EXERCISE AIM
Below are lines of data, and only some are wanted. Please repeat exactly those from the line that has "double perovskite Ba₂CaO₆Te(110)" through the line that has "Ti3V2O9 & C2/c".

RECORDS SHOWN
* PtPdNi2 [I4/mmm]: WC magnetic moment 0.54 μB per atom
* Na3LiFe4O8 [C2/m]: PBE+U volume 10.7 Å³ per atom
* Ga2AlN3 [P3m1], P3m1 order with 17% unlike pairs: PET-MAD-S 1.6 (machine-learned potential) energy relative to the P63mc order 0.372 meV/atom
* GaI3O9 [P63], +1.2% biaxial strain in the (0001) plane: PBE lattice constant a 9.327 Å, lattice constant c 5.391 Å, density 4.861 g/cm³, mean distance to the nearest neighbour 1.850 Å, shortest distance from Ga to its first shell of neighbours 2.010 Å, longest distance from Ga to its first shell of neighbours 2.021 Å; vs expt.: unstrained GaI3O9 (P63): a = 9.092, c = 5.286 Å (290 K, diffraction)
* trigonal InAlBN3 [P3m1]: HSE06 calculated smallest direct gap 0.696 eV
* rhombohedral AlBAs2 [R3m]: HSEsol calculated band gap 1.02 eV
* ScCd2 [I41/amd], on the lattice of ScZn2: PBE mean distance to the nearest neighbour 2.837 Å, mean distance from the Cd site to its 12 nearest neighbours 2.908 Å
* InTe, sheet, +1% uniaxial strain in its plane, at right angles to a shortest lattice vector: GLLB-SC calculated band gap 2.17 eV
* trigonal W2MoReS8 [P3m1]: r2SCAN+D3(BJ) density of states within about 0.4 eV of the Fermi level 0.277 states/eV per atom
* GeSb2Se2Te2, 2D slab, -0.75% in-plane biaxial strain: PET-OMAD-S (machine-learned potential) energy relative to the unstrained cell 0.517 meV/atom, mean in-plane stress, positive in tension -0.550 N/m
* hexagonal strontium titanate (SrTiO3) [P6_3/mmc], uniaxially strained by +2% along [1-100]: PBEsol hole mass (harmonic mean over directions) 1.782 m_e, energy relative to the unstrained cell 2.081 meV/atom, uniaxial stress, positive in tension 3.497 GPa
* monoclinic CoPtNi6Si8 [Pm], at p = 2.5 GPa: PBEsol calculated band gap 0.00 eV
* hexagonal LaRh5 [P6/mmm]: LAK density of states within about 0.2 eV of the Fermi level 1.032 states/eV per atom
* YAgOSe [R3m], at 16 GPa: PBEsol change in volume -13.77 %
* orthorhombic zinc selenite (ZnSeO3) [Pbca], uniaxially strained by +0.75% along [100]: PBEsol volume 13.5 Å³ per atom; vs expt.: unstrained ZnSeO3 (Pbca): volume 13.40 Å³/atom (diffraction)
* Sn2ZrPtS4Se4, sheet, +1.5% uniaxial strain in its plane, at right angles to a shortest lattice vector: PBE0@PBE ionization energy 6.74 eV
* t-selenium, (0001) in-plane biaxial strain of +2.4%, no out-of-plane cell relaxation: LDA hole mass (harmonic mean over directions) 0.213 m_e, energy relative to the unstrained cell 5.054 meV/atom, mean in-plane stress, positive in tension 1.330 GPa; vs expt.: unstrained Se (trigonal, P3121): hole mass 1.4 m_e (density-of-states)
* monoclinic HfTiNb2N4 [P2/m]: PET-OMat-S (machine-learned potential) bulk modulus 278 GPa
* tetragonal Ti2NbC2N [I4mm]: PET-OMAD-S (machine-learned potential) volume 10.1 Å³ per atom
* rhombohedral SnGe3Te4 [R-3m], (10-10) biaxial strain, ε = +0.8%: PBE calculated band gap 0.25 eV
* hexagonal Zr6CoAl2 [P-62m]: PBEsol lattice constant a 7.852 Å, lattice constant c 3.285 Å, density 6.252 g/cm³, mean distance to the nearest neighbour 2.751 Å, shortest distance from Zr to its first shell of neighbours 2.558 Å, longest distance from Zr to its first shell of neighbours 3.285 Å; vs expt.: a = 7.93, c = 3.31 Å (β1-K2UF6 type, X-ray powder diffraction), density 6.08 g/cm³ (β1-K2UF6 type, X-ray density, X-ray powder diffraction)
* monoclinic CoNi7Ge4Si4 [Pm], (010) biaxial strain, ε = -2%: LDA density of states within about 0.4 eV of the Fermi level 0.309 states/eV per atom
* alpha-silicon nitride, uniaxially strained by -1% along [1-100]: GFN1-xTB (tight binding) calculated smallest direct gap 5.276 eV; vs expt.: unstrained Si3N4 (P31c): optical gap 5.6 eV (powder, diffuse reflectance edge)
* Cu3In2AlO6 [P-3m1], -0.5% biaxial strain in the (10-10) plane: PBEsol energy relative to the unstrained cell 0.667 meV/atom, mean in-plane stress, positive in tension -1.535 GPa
...
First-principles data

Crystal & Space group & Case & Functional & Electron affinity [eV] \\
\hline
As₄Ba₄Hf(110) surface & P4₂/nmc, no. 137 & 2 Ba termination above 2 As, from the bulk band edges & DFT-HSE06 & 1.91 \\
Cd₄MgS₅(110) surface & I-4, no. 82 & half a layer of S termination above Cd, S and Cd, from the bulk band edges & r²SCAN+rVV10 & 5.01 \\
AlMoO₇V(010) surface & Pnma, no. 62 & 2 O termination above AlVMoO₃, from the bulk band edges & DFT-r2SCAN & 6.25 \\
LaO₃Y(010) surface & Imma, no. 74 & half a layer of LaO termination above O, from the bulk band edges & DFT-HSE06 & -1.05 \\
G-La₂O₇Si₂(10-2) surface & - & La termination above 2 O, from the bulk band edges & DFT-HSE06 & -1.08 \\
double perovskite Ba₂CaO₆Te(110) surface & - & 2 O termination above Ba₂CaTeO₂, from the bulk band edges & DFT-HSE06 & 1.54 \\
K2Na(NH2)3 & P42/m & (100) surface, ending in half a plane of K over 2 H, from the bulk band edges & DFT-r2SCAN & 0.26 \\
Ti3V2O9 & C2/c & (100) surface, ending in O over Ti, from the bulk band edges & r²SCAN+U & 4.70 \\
--
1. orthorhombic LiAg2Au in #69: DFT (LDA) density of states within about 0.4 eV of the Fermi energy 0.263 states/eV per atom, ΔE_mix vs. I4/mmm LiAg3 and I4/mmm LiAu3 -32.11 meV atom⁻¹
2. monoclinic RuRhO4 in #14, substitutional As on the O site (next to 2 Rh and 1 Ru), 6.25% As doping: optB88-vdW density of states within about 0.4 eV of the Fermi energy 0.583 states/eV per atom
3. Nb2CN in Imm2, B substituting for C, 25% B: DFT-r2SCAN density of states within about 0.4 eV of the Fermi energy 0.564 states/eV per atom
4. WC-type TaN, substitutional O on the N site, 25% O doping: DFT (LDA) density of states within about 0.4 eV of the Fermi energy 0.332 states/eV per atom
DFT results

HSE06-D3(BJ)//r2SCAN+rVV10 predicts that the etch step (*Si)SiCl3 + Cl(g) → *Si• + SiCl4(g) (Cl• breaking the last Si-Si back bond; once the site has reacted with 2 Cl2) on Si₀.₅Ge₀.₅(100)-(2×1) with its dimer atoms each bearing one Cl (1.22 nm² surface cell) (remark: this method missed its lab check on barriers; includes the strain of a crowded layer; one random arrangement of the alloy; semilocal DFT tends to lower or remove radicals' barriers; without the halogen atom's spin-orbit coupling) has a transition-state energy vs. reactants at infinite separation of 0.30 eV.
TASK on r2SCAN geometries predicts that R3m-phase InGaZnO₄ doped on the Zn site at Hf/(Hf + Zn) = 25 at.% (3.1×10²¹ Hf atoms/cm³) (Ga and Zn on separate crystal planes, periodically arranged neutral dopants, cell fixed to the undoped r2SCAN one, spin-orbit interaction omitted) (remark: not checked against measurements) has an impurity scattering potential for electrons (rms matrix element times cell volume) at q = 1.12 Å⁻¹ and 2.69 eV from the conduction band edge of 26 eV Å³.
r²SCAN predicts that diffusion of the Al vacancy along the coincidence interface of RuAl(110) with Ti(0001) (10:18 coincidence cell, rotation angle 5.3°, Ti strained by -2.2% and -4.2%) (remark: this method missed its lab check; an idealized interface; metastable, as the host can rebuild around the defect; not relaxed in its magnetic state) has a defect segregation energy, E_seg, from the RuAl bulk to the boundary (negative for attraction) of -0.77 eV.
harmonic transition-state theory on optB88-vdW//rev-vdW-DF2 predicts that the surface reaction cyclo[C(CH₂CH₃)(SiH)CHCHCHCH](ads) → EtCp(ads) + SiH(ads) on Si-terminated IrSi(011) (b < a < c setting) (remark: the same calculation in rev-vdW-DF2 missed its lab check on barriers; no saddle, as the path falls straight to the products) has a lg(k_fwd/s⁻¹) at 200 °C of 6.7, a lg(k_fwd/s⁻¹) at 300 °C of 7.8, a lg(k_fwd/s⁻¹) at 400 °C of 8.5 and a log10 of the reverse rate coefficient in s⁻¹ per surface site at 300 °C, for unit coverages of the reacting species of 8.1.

EXERCISE OUTPUT
double perovskite Ba₂CaO₆Te(110) surface & - & 2 O termination above Ba₂CaTeO₂, from the bulk band edges & DFT-HSE06 & 1.54 \\
K2Na(NH2)3 & P42/m & (100) surface, ending in half a plane of K over 2 H, from the bulk band edges & DFT-r2SCAN & 0.26 \\
Ti3V2O9 & C2/c & (100) surface, ending in O over Ti, from the bulk band edges & r²SCAN+U & 4.70 \\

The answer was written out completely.